Field	Required	Description
`type`	Yes	`sql`
`primary_key`	Yes	Column for uniqueness/ordering
`sql`	Yes	SQL query (reference sources by name)
`from`	No	Override default source (for chaining)

TypeScript Transform

For complex logic that SQL can't handle (runs in WASM sandbox):

transforms:
  custom:
    type: script
    primary_key: id
    language: typescript
    from: source_name
    schema:
      id: string
      sender: string
      amount: string
      processed_at: string
    script: |
      function invoke(data) {
        if (data.amount < 1000) return null;  // Filter out
        return {
          id: data.id,
          sender: data.sender,
          amount: data.amount,
          processed_at: new Date().toISOString()
        };
      }

For full TypeScript transform documentation, schema types, and examples, see /turbo-transforms.
---*---
_Activity:_
According to the reference on SQL and TypeScript transforms, in what kind of sandbox does the TypeScript transform run?
---*---
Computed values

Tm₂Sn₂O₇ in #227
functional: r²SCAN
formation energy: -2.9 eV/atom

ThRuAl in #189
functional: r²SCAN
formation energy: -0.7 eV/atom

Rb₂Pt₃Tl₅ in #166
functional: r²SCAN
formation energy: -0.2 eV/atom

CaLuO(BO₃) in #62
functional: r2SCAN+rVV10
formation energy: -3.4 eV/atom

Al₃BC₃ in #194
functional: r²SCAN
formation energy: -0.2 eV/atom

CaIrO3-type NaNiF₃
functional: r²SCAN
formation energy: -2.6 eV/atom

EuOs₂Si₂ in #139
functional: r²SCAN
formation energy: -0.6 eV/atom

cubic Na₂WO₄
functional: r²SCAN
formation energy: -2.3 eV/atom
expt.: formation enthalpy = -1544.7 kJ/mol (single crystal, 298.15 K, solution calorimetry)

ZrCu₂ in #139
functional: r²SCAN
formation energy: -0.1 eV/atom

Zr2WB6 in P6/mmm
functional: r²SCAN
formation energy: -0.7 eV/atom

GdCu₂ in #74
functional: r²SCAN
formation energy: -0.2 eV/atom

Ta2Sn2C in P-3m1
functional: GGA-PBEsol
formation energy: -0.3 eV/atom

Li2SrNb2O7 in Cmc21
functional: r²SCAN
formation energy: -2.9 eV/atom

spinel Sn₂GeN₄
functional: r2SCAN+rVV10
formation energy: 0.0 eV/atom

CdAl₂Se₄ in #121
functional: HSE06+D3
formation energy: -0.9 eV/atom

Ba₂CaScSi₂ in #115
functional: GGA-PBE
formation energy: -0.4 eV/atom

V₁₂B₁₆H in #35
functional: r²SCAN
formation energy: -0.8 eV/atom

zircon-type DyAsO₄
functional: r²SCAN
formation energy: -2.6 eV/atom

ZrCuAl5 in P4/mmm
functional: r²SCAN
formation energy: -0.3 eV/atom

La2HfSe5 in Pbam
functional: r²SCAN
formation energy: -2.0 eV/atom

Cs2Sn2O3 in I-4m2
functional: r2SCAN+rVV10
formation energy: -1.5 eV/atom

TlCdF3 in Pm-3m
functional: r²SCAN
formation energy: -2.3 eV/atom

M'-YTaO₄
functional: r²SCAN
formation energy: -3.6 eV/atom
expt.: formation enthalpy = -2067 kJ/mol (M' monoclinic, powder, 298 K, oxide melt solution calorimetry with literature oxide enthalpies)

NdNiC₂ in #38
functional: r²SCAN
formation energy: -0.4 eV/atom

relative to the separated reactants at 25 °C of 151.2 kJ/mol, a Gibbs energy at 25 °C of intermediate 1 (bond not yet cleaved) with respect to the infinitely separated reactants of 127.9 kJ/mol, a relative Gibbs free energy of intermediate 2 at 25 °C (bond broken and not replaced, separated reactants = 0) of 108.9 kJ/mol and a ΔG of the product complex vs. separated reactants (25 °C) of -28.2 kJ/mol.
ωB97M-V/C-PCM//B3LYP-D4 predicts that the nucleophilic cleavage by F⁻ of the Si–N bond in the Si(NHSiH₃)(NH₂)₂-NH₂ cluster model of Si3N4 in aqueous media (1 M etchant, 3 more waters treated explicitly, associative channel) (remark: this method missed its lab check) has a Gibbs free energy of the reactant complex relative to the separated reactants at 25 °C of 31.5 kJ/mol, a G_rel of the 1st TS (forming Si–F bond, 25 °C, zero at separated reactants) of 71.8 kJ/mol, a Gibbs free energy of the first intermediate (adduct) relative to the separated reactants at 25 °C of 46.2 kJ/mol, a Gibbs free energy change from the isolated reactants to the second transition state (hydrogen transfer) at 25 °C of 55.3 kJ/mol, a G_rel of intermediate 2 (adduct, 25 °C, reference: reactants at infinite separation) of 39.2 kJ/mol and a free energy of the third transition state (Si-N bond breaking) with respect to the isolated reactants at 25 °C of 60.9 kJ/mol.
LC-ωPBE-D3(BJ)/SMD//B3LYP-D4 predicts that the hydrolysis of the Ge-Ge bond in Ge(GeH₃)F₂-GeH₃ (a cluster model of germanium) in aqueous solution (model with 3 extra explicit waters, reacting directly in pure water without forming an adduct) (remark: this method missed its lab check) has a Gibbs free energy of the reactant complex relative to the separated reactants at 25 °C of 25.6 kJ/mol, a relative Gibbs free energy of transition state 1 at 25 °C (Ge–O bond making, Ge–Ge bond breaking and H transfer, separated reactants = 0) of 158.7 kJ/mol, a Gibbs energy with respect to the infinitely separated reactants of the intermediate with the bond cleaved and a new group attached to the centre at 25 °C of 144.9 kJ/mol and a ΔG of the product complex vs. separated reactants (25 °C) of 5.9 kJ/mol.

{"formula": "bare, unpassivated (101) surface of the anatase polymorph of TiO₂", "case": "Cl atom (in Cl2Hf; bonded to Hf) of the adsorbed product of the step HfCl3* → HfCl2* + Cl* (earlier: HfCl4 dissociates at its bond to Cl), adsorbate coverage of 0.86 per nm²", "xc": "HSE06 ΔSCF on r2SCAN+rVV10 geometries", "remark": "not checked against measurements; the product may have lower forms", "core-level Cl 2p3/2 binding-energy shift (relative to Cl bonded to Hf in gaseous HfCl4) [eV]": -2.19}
---*---
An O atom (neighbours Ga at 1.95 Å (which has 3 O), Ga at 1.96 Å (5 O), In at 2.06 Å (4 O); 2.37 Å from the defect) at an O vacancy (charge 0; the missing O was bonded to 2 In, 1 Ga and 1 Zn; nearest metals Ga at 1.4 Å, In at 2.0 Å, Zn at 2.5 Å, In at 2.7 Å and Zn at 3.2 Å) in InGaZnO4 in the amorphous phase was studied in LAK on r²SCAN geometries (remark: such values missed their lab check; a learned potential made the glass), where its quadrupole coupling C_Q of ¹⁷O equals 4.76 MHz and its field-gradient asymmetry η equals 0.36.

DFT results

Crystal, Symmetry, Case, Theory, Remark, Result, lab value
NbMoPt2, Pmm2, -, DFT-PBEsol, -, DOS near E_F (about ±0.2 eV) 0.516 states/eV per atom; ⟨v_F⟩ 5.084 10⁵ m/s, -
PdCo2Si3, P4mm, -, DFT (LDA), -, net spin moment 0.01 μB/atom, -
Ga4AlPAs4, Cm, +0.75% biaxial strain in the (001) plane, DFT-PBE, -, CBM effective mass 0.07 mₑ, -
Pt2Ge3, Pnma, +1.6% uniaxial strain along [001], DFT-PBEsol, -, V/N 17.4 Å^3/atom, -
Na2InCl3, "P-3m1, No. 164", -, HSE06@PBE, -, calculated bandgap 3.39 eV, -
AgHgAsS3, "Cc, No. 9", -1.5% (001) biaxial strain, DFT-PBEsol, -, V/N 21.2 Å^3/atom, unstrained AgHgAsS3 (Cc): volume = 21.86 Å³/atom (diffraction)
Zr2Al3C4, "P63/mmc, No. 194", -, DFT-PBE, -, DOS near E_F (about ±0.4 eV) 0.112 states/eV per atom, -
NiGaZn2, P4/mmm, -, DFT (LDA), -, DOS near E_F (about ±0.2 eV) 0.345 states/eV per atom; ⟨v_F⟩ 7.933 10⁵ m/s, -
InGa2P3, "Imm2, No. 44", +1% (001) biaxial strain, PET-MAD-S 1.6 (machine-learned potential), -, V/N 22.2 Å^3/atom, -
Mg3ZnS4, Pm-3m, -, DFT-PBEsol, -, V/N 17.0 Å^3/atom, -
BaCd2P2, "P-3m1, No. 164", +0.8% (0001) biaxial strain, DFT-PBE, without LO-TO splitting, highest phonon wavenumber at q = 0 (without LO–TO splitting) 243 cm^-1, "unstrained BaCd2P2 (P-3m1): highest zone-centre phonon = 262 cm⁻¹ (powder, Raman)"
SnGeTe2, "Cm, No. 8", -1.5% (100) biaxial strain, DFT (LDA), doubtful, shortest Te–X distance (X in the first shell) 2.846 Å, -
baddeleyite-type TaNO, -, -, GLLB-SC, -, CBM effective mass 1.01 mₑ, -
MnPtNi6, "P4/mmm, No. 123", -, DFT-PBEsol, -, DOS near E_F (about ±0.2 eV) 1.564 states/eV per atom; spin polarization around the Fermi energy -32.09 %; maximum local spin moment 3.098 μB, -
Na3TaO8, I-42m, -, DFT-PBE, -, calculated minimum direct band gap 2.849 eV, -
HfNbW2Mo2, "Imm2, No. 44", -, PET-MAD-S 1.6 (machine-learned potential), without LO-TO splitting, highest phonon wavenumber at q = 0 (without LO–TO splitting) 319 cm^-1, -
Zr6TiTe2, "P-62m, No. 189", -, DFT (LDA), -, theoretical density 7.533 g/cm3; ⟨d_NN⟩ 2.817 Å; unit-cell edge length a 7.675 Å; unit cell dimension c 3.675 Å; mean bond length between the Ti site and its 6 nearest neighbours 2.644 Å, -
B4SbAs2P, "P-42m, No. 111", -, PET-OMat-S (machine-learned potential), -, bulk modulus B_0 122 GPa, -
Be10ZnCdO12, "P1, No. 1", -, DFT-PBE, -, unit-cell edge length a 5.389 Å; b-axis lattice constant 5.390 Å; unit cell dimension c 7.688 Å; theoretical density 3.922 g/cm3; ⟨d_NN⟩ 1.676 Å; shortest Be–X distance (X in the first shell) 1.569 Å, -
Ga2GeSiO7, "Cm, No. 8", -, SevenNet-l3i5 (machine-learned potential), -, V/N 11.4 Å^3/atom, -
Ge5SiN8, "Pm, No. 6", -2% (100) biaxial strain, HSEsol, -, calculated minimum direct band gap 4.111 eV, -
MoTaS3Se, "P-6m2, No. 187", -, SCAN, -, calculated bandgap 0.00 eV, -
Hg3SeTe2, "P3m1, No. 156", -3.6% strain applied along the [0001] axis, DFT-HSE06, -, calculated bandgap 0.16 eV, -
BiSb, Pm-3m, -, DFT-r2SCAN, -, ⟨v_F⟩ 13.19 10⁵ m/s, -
---*---
_Problem solution:_
A WASM sandbox.